In his latest speech, Netanyahu mentioned two additional international leaders with whom he maintains close ties: India’s Prime Minister Narendra Modi and Russian President Vladimir Putin. Both figures — especially the latter — are at the heart of a complex relationship with Trump, who is seeking to peel them away from the Chinese axis.
Trump’s desire to avoid unnecessary confrontations in the Middle East, and certainly to steer clear of avoidable skirmishes that could drag the American military in against its will, does not stem solely from an aspiration to secure a Nobel Prize in the next round. As a president with a business-oriented mindset, Trump prefers to concentrate resources on the global economic campaign against China, while neutralizing harmful alignments between Beijing, Moscow, and New Delhi. Bibi sees his long-standing personal relationships with the Russian and Indian leaders as an Israeli asset that can be leveraged for American needs as well.

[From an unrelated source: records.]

Calculated properties

cubic zirconium disulfide (Fm-3m, cubic) was studied in PBEsol, where its V/N equals 19.7 Å³/atom.
Within r²SCAN, tetragonal ordered PbZr0.5Ti0.5O3 (I4/m, tetragonal) (+1.6% (001) biaxial strain) is found to have a computed lowest direct bandgap of 2.605 eV.
Al3As2Sb (I-4m2) (+1% biaxial strain in the (001) plane) was studied in r²SCAN, where its lowest optical phonon frequency at Γ (imaginary shown as negative) equals 79.27 1/cm, its average ε_∞ equals 9.091 and its direction-averaged n(0) equals 3.015.
Within HSE03, a 2D sheet of Bi2SSeTe (both in-plane lattice constants changed by -1.5%) is found to have a computed bandgap energy of 1.76 eV.
Within PBE, orthorhombic SnAl2 (Immm, orthorhombic) (+0.8% (010) biaxial strain) is found to have a near-Fermi-level density of states (DOS, window half-width ≈ 0.2 eV) of 0.459 states/eV per atom, a mean Fermi speed of 13.79 10⁵ m/s and a ⟨σ_∥⟩ (tension positive) of 0.738 GPa.
Within PET-MAD-S 1.6 (machine-learned potential), cubic tetranickel nitride (P-43m, cubic) ((001) in-plane biaxial strain of +2%, no out-of-plane cell relaxation) is found to have a strain energy E_s of 9.541 meV per atom and a ⟨σ_∥⟩ (tension positive) of 6.954 GPa.
Within vdW-DF-cx, GeSi5N8 (Pm) (-2.4% biaxial strain in the (001) plane) is found to have a CBM effective mass of 0.76 m0.
Within r2SCAN+rVV10, LaYTi2O6 (P4/mmm) (at 9 GPa) is found to have a near-Fermi-level density of states (DOS, window half-width ≈ 0.2 eV) of 0.372 states/eV per atom.
Within PBE, HfTiSiGe (Pmmm) is found to have a near-Fermi-level density of states (DOS, window half-width ≈ 0.2 eV) of 0.519 states/eV per atom.
Within PBEsol, monoclinic Mg4CuGaO6 (P2/m, monoclinic) is found to have an E_form of -2.22 eV per atom.
orthorhombic WMoSiN (Pmm2, orthorhombic) was studied in PET-MAD-S 1.6 (machine-learned potential), where its V/N equals 12.8 Å³/atom.
Within PBE, Mg2ZrVS6 (R3) is found to have a magnetic moment of 0.10 μB/atom.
Formula	Space group	System	experiment	Functional	Remark	Result
TaNbMo3	I4mm	-	-	r2SCAN	-	volume 16.5 Å³ per atom
Ni2PtTe6	R-3	-	-	r2SCAN	-	longitudinal speed of sound in a polycrystal 2.988 km/s; transverse speed of sound in a polycrystal 1.623 km/s; elastic Debye temperature 186.4 K
CdZn2In2O6	R3m, no. 160	+1.5% biaxial strain in the (11-20) plane	-	HSE06	-	lowest optical phonon at the zone centre (negative if imaginary) 46.39 cm⁻¹
ordered Cd0.75Zn0.25Te	Amm2, no. 38	+3% uniaxial strain along [100], other dimensions held	-	r2SCAN+rVV10+SOC	-	calculated band gap 0.83 eV
Na3RbAg2Bi2	Pm, no. 6	-	-	HSE06	-	calculated smallest direct gap 0.884 eV
AcCuF6	C2/m	at 2.5 GPa	-	HSE06	-	highest zone-centre vibration of the computed cell 599.3 cm⁻¹; largest spin moment on one atom 1.310 μB
NbCu3	I4/mmm, no. 139	-	-	HSE06	doubtful: it includes the strain energy of another functional's geometry	formation energy 0.15 eV per atom
PbHg3S4	I-42m, no. 121	-	-	HSE06	-	calculated smallest direct gap 2.099 eV
MgK2ZnH5F	I4mm	-	-	PET-MAD-S 1.6 (machine-learned potential)	-	formation energy -0.74 eV per atom
PdBr4	I41md	-	-	MS-B86bl	doubtful: it relaxed to a cell whose proportions differ from the given one's by over 8%	volume 30.1 Å³ per atom
PbHgS2	P-3m1	-	-	HSE06	-	calculated band gap 0.40 eV
MgNb2Si2	P4/mbm	-	-	PBEsol	-	bulk modulus 154 GPa
HfNbPd	P4/nmm, no. 129	-	-	mBEEF	-	formation energy -0.49 eV per atom
Nb2TaRh	P4/mmm, no. 123	-	-	PET-OMat-S (machine-learned potential)	-	shear modulus (Hill average) 49.34 GPa; Young's modulus (Hill average) 136.5 GPa; elastic constant C11 242.1 GPa; elastic constant C12 195.4 GPa; elastic constant C13 156.7 GPa; elastic constant C33 255.8 GPa
WMoSn	I4/mmm, no. 139	-	-	vdW-DF3-opt2	-	density of states within about 0.2 eV of the Fermi level 0.351 states/eV per atom
Rb2InScS4	P-3m1	-	-	optB88-vdW	-	formation energy -1.61 eV per atom
ScAlCO	R-3m, no. 166	-	-	SOGGA11	-	formation energy -1.70 eV per atom
LaNi2P2	I4/mmm, no. 139	at 7.5 GPa	LaNi2P2 (I4/mmm) at ambient pressure: resistivity = 152 μΩ cm (polycrystal, 300 K, four-probe ac)	PBEsol	-	resistivity at 300 K 18.8 μΩ cm
NbMoNiAl	F-43m, no. 216	-	-	LDA	-	formation energy -0.12 eV per atom
GaAl6P4As3	R3m, no. 160	-	-	PBEsol	-	lowest optical phonon at the zone centre (negative if imaginary) 43.94 cm⁻¹; mean electronic relative permittivity 9.151; long-wavelength refractive index (mean over directions) 3.025
InBPSb	R3m, no. 160	-	-	vdW-DF3-opt1	-	lowest optical phonon at the zone centre (negative if imaginary) 62.77 cm⁻¹
Ga5AlSb6	C222, no. 21	-	-	r2SCAN0	-	volume 28.4 Å³ per atom
CuAl3	Pm-3m, no. 221	on the lattice of TiAl3	-	r2SCAN	-	resistivity at 300 K 5.8 μΩ cm
NaSbTe2	R3m, no. 160	-	-	PBEsol+D3	doubtful: it includes the strain energy of another functional's geometry	formation energy -0.42 eV per atom
CuAu-ordered CuInS2	P-4m2, no. 115	+3% biaxial strain in the (110) plane, other dimensions held	unstrained CuInS2 (I-42d): band gap = 1.53 eV (bulk)	LC-ωPBE	-	calculated band gap 6.06 eV
BiNbO4	I4_1/a, no. 88	-	-	r2SCAN+rVV10	-	formation energy -2.34 eV per atom
Na2AgInSe2	P-6m2	on the lattice of Na2AgAuSe2	-	PET-OMat-S (machine-learned potential)	without LO-TO splitting	highest zone-center phonon frequency 218 cm⁻¹
KSbTe2	R3m, no. 160	-	-	PBEsol	-	formation energy -0.50 eV per atom
Zr3P4	I-43d, no. 220	-	-	PET-OMat-S (machine-learned potential)	-	shear modulus (Hill average) 55.40 GPa; Young's modulus (Hill average) 145.4 GPa; elastic constant C11 204.4 GPa; elastic constant C12 91.91 GPa; elastic constant C44 54.86 GPa; Poisson's ratio (Hill average) 0.313
Hg5SSeTe3	R3m, no. 160	+2% uniaxial strain along [0001]	-	SevenNet-l3i5 (machine-learned potential)	-	volume 34.1 Å³ per atom
ZrNbMo2N4	Pmm2, no. 25	-	-	HSE06	-	density of states within about 0.2 eV of the Fermi level 0.179 states/eV per atom
CaCuN	P42/mmc	-	-	PET-MAD-S 1.6 (machine-learned potential)	-	bulk modulus 98 GPa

Facing the rising forces within the MAGA movement, there is some consolation in Israel in the fact that approximately 74 percent of Republican voters support greater US involvement in foreign policy, according to a survey published in the US last week. Netanyahu is careful not to stumble into a confrontation with Trump, who is eager to advance phase two in Gaza even without the return of the last hostage. In the winter storm that has not spared Gaza’s shores, Bibi has managed to walk between the drops — at least so far.
Amidst troubling signals from Lebanon — where the IDF has detected Hezbollah’s slow return to activity even south of the Litani, some five kilometers from Metula — and in the face of Iran’s growing ballistic buildup, the understandings Netanyahu intends to bring back from Florida are far broader than the narrow coastal strip of Gaza.
The dismantling of Hamas and Hezbollah as a single package deal, alongside the neutralization of Iran’s ballistic capabilities, are, as Bibi once defined it, “life itself.” Improving relations with Saudi Arabia and Syria would already be a lifestyle bonus, against the backdrop of golf-course lawns at the host venue.